Passage shown
This is a set of utility routines to provide guidance to visual calendar building tools. Written in 2001, this class provides mathematical information to calendar systems.

/**
 * Insert the type's description here.
 * Creation date: (9/26/01 11:57:50 AM)
 * @author: cfreyer
 */
import java.util.Date;
import java.util.Calendar;

public class DateTools {

    public static String days[] =
        {
            "Sunday",
            "Monday",
            "Tuesday",
            "Wednesday",
            "Thursday",
            "Friday",
            "Saturday" };

    public static String months[] =
        {
            "January",
            "February",
            "March",
            "April",
            "May",
            "June",
            "July",
            "August",
            "September",
            "October",
            "November",
            "December" };
    public static int daysPerMonth[] =
        { 31, 28, 31, 30, 31, 30, 31, 31, 30, 31, 30, 31 };

/**
 * Insert the method's description here.
 * Creation date: (9/26/01 2:19:17 PM)
 * @param userYear int
 * @param userMonth int
 */
public static int CalcEndOfMonth(int userYear, int userMonth) {

int daysPerMonth[] =
        { 31, 28, 31, 30, 31, 30, 31, 31, 30, 31, 30, 31 };

        return daysPerMonth[userMonth]
        + ((IsLeapYear(userYear) && (userMonth == Calendar.FEBRUARY)) ? 1 : 0);
}
    public static int CalcFirstOfMonth(int year, int month)
    /*
       USE:  Calculates day of the week the first day of the month falls on.
       IN:   year = given year after 1582 (start of the Gregorian calendar).
             month = 0 for January, 1 for February, etc.
       OUT:  First day of month: 0 = Sunday, 1 = Monday, etc.
    */ {
        int daysAMonth[] =
        { 31, 28, 31, 30, 31, 30, 31, 31, 30, 31, 30, 31 };
        int firstDay; /* day of week for Jan 1, then first day of month */
        int i; /* to traverse months before given month */

        /* Start at 1582, when modern calendar starts. */
        if (year < 1582)
            return (-1);

        /* Catch month out of range. */
        if ((month < 0) || (month > 11))
            return (-1);

        /* Get day of week for Jan 1 of given year. */
        firstDay = CalcJanuaryFirst(year);

        /* Increase firstDay by days in year before given month to get first day
         * of month.
         */
        for (i = 0; i < month; i++)
            firstDay += daysAMonth[i];

        /* Increase by one if month after February and leap year. */
        if ((month > Calendar.FEBRUARY) && IsLeapYear(year))
            firstDay++;

        /* Convert to day of the week and return. */
        return (firstDay % 7);
    } // CalcFirstOfMonth
    public static int CalcJanuaryFirst(int year)
    /*
       USE:  Calculate day of the week on which January 1 falls for given year.
       IN:   year = given year after 1582 (start of the Gregorian calendar).
       OUT:  Day of week for January 1: 0 = Sunday, 1 = Monday, etc.

Problem description
List, in order, every string that the array "public static String days[]" contains in the DateTools text above.

Provided information
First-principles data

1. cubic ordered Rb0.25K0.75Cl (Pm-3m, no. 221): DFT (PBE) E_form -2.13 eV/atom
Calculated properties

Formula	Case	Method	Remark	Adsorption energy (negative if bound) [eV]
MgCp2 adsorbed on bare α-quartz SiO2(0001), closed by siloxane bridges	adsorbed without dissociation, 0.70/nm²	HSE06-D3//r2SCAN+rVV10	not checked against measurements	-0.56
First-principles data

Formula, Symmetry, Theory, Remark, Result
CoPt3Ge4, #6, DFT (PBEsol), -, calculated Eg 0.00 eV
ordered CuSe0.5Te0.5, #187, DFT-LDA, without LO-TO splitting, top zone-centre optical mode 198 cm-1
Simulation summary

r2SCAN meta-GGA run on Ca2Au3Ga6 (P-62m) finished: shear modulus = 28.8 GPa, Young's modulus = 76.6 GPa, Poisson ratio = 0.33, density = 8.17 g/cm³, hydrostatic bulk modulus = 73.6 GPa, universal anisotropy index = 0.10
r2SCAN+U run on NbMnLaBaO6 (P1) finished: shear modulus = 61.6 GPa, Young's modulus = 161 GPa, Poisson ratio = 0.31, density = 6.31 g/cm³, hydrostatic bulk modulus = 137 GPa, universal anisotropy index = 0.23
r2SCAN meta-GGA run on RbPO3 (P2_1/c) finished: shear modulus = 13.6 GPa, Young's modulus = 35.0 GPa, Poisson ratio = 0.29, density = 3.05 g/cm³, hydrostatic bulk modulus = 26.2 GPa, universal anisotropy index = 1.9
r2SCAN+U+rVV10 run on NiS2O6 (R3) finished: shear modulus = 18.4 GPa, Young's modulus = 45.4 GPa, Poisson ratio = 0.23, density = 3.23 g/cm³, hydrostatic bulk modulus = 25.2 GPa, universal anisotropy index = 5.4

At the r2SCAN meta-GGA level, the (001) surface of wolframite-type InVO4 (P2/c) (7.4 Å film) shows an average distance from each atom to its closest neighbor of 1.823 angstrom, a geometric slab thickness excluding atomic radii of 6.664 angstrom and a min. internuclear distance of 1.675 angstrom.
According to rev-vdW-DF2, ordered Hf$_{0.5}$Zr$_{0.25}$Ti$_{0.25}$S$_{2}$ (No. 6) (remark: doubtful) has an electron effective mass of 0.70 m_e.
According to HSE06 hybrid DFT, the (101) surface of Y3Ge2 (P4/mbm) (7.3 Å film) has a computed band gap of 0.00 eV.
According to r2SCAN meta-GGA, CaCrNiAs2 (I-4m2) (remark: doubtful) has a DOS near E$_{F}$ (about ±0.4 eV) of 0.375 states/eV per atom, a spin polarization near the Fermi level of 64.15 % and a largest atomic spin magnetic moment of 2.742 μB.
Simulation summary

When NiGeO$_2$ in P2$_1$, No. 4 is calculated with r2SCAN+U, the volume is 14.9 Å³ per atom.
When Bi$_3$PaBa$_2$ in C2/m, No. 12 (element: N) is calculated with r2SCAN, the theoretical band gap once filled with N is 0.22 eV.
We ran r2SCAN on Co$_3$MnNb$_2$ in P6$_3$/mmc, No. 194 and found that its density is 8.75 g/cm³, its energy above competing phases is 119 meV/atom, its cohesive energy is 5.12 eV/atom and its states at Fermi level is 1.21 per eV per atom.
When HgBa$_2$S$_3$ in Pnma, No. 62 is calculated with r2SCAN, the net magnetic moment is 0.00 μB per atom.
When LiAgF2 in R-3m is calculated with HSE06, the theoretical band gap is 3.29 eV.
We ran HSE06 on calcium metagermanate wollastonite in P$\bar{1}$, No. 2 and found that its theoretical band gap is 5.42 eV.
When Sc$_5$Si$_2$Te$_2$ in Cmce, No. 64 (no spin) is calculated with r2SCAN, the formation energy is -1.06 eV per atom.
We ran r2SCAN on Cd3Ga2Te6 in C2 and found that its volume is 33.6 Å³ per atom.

---

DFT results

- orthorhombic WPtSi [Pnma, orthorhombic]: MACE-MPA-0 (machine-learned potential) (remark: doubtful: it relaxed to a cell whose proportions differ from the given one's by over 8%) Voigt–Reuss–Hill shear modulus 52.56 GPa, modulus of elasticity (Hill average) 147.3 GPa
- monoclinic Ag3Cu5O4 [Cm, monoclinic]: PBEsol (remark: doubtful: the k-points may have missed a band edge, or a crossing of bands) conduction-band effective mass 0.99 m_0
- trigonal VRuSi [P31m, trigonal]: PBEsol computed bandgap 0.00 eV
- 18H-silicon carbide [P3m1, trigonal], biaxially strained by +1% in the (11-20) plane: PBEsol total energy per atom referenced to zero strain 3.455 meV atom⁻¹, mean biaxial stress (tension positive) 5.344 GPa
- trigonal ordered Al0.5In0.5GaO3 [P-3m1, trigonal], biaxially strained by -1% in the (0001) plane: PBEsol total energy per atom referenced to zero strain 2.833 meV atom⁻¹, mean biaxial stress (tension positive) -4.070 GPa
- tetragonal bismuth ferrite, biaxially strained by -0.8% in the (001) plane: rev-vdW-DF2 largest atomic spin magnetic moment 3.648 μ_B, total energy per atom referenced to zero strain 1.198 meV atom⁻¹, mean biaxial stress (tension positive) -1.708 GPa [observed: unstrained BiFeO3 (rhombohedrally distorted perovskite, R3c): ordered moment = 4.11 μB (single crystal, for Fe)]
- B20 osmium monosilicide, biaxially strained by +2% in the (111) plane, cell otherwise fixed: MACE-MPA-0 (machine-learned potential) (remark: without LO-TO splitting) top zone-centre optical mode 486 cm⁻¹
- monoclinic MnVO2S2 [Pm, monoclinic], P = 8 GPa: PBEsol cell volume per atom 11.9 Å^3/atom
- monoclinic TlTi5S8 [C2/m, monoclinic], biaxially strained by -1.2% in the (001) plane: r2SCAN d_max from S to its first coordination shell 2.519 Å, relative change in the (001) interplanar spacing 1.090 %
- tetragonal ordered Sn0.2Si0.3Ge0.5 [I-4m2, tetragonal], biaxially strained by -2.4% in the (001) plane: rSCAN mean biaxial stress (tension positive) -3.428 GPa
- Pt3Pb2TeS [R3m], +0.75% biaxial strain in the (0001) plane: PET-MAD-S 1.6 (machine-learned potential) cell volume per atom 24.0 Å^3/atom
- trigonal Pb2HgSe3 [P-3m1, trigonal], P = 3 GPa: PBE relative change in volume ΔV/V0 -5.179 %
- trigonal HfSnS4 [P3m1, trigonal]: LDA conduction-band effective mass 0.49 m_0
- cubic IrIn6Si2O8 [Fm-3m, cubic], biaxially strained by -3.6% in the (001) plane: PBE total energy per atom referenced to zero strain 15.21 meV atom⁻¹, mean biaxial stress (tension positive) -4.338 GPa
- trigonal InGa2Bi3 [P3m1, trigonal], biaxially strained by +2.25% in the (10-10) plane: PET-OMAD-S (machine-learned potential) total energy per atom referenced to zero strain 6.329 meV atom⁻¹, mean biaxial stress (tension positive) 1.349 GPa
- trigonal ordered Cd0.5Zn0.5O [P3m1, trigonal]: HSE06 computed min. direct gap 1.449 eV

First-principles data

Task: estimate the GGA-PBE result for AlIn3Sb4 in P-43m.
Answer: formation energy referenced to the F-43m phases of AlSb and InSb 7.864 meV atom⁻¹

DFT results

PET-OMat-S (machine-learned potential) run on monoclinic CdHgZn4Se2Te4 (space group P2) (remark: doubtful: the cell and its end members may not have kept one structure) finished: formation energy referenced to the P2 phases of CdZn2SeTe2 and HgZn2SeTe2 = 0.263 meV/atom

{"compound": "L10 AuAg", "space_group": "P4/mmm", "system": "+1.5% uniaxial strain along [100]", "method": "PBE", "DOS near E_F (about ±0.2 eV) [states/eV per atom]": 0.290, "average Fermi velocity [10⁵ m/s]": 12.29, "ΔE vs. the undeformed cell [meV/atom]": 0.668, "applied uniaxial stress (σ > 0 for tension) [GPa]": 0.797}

Response below
"Sunday", "Monday", "Tuesday", "Wednesday", "Thursday", "Friday", "Saturday"